## Exercise description:
According to the text on reading and browsing the catalog, what should you always do before loading the data, given that the catalog can be huge?

## Passage for review:
■ ■ ■

Reading and browsing the catalog#

# Open the catalog

# col = intake.open_esm_datastore('https://storage.googleapis.com/cmip6/pangeo-cmip6.json') # Remote Pangeo

col = intake.open_esm_datastore('/mnt/craas1-ns9989k-geo4992/data/catalogs/cmip6.json') # Local data stored on NIRD
col

cmip6 catalog with 155 dataset(s) from 536945 asset(s):

unique
variable_id 583
table_id 24
source_id 75
experiment_id 94
member_id 190
grid_label 11
time_range 9100
activity_id 18
institution_id 35
version 577
path 536945
dcpp_init_year 0
derived_variable_id 0

Under the hood intake-esm uses a large table csv, which contains some metadata and the paths of where to find it. The data can be stored both locally or in a remote cloud storage i.e pangeo-cloud.

Note

Since the paths listed in the csv table are absolute, notebook starting from the same catalog can be run from any directory, without needing to change the in side the notebook paths.

Browsing the catalog: Comparing the change in AOD over the historical period across CMIP6 models#

The keywords when browsing is columns of the table, e.g. variable_id, source_uid etc. To list all the keys available for a given key word you can use the col.unique()['<keyword>'] function.

col = col.search(
    variable_id='od550aer',
    experiment_id='histSST'
)
col

cmip6 catalog with 9 dataset(s) from 190 asset(s):

unique
variable_id 1
table_id 1
source_id 9
experiment_id 1
member_id 4
grid_label 3
time_range 185
activity_id 2
institution_id 9
version 9
path 190
dcpp_init_year 0
derived_variable_id 0

Models available for this request:

col.unique()['source_id']
['CNRM-ESM2-1',
 'MPI-ESM-1-2-HAM',
 'MIROC6',
 'UKESM1-0-LL',
 'MRI-ESM2-0',
 'GISS-E2-1-G',
 'CESM2-WACCM',
 'GFDL-ESM4',
 'EC-Earth3-AerChem']

Loading the data and plotting#

Warning

The catalog can be huge, always query and subset catalog before loading the data. Preferably down to level of experiment and variable.

The .to_dataset_dict function can accept an optional preprocessing function which can be used to harmonize the datasets, temporal resampling, or slicing. Below we made a preprocessing function for resampling the data into annual means and calculate the global average to allow for easily plotting the time series.

■ ■ ■

## Supplied entries:
One NH3 molecule in sp²-hybridized amorphous BN (static structure, most stable location in one simulation box, center-to-nearest-atom distance in undisturbed glass: 2.07 Å, shortest contact: N···B 1.62 Å) was studied in r2SCAN+rVV10 (remark: the glass is a bond-switching model; for the intact gas, which may also react with the glass), where its harmonic wavenumber of the guest with the glass held still (7th highest mode) equals 940 cm-1, its harmonic wavenumber of the guest with the glass held still (8th highest mode) equals 900 cm-1, its harmonic wavenumber of the guest with the glass held still (9th highest mode) equals 500 cm-1, its harmonic wavenumber of the guest with the glass held still (10th highest mode) equals 360 cm-1, its harmonic wavenumber of the guest with the glass held still (11th highest mode) equals 330 cm-1 and its harmonic wavenumber of the guest with the glass held still (12th highest mode) equals 250 cm-1.
Within PBEsol, polar orthorhombic (Pca21) Hf0.5Zr0.5O2 with Lu on 3.12% of the cation sites and Ta on 3.12% of the cation sites (zero stress, single Hf15Zr15LuTaO64 SQS, homogeneous polarization switching via Pbcm, O ions crossing the cation planes) (remark: the same calculation in r2SCAN+rVV10 missed its lab check; real films switch at far lower fields) is found to have an intrinsic coercive field from the path's steepest slope (forward) of 16.8 MV/cm and an intrinsic coercive field from the path's steepest slope (backward) of 17.1 MV/cm.
Within ωB97X-D3(BJ), gaseous MoO2EtCl⁻ (doublet, anion of: chloro(ethyl)dioxomolybdenum) is found to have a Hirshfeld spin population on the ethyl ligand of 0.05 and a Hirshfeld spin population on the Cl atom of 0.08.
Within r2SCAN, an In atom (neighbours O at 2.12, 2.19, 2.19, 2.21 and 2.28 Å; H at 1.79 Å; nearest metal Ga at 2.96 Å; 1.79 Å from the defect) at interstitial H (charge -1; as H on metal; nearest metals In at 1.8 Å, In at 1.8 Å, Ga at 2.7 Å, Ga at 3.1 Å and In at 3.2 Å) in InGaZnO4 (amorphous) (remark: such values missed their lab check, which had only other elements; a learned potential made the glass; usually not the lowest form at this charge) is found to have a quadrupole coupling C_Q of ¹¹⁵In of -199 MHz and a field-gradient asymmetry η of 0.65.
The reaction GaH(g) + H* → GaH2* (insertion in a surface bond) at a surface In atom on H-covered InN(0001) (H on three top atoms in four, 1.30 nm² cell) was studied in transition-state theory on rev-vdW-DF2//r2SCAN+rVV10 (remark: not checked against measurements), where its log10 of the rate constant of crossing the barrier in s⁻¹ (from the adsorbed state, 400 °C) equals 6.4, its log10 of the rate constant of crossing the barrier in s⁻¹ (from the adsorbed state, 550 °C) equals 7.6 and its log10 of the rate constant of crossing the barrier in s⁻¹ (from the adsorbed state, 700 °C) equals 8.4.
Within r2SCAN+rVV10, a 4-atom Ir cluster on bare ZrN(100) (lowest heaped or upright form) is found to have a shortest Ir-Ir distance within the cluster of 2.44 Å, a shortest distance to a surface N atom of 1.99 Å, a net Bader charge on the cluster of -2.34 e, a net Hirshfeld spin moment on the cluster of 0.0 μB and an adhesion energy against the free cluster frozen in this shape (positive if bound) of 14.60 eV.
A free-standing [100] NW (diameter 0.81 nm) of NbAs [I4_1md] (10-atom Nb5As5 repeat unit) was studied in RPBE on rescaled r2SCAN geometries (remark: not checked against measurements), where its excess energy over the bulk crystal (0 K) equals 0.691 eV/atom and its excess energy per nominal surface area (0 K) equals 1.24 J/m².
the vapor-phase abstraction reaction of WCl6 with hydrogen atoms producing WCl5 and HCl was studied in transition-state theory with Eckart tunneling on ωB97M-V//ωB97X-D3(BJ) (remark: not checked against measurements; a lower saddle may exist; strong spin-orbit coupling is left out), where its log10 of the reaction probability per collision (100 °C, high-pressure limit) equals -2.2, its log10 of the reaction probability per collision (200 °C, high-pressure limit) equals -1.9, its log10 of the reaction probability per collision (300 °C, high-pressure limit) equals -1.7 and its log10 of the reaction probability per collision (400 °C, high-pressure limit) equals -1.6.
Within PBE0-D3(BJ)//ωB97X-D3(BJ), the gas-phase dissociative ionization e⁻ + Ni(CO)2(N2) → Ni(CO)2 + N2⁺ + 2 e⁻ (remark: not checked against measurements) is found to have a thermochemical threshold energy at 0 K of 16.37 eV.
One H2 molecule in amorphous phase of MgSiO3 (lowest-energy solute site in one amorphous cell, centred 2.22 Å from the nearest atom of the solute-free host, minimum solute–host separation r(H–Mg) = 2.21 Å) was studied in rev-vdW-DF2 on r2SCAN+rVV10 geometries (remark: not checked against measurements; a learned potential made the glass), where its solution energy (from the free gas, negative if bound) equals -0.08 eV.
The reaction O-H* + ZrCl4 → O-ZrCl3* + HCl (first ligand exchange) on hydroxylated α-Al2O3(0001), with 15.3 bridging OH per nm² (1.37 nm² cell) was studied in HSE06-D3(BJ)//r2SCAN+rVV10 (remark: r2SCAN+rVV10 missed its lab check on barriers), where its activation barrier (from the adsorbed state) equals 1.20 eV and its transition-state energy (relative to the separated reactants) equals -1.77 eV.
A Ca-on-Ga substitution in GaAs was studied in DD-RSH-CAM, where its distance from the Ca atom to its nearest neighbour, As (charge +1) equals 2.78 Å, its displacement of the Ca atom from the lattice site (charge +1) equals 1.14 Å, its distance from the Ca atom to its nearest neighbour, As (charge 0) equals 2.69 Å, its displacement of the Ca atom from the lattice site (charge 0) equals 0.80 Å, its distance from the Ca atom to its nearest neighbour, As (charge -1) equals 2.65 Å and its displacement of the Ca atom from the lattice site (charge -1) equals 0.32 Å.
a free-standing HfO2 slab (parent phase: polar orthorhombic Pca21, orientation: (100), cation layers: 6) (top and bottom surfaces each with 4 adsorbed H2O per 25 Å² cell, polar direction c) was studied in PBEsol on r2SCAN+rVV10 geometries (remark: not checked against measurements; some molecules are loosely bound and turn easily; sensitive to the arrangement of H), where its magnitude of the difference between its faces' vacuum levels equals 0.00 eV.
Within transition-state theory on rev-vdW-DF2//r2SCAN+rVV10, the etch step *WOCl3 + *Cl → WOCl4(g) (the W is an adatom, and takes Cl from the terrace) on W(110) bearing 5.3 terrace Cl per nm² (surface unit cell of 1.13 nm²) (remark: not checked against measurements; the products lie above the transition state) is found to have a log10 of the rate constant of crossing the barrier in s⁻¹ (25 °C) of 0.8, a log10 of the rate constant of crossing the barrier in s⁻¹ (250 °C) of 5.9 and a log10 of the rate constant of crossing the barrier in s⁻¹ (600 °C) of 8.6.
Within LAK + Landauer transport, the bcc Mo(110) / 7 atomic planes of N-terminated WC-type TaN(0001) / bcc Mo(110) junction (listed from the bottom up, matched at 15:14:15 surface cells, strained by up to 0.9%, close-packed rows parallel) (remark: the same calculation in r2SCAN missed its lab check on sharp joins of pure metals; an idealized interface) is found to have a specific resistance of 30.2 fΩ m², a mean electron reflection probability of 97.1 % and a Landauer conductance per area of 0.03216 ×10¹⁵ S/m².
Within PBEsol, substitutional Au in Ag (remark: this method missed its lab check) is found to have a relaxation volume of 0.2 Å³, a slope of the formation energy with tensile biaxial strain in the (111) plane of -2 meV/% and a slope of the formation energy with tensile strain under uniaxial stress along [100] of 0 meV/%.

■ ■ ■

## Task answer:
Query and subset the catalog, preferably down to the level of experiment and variable.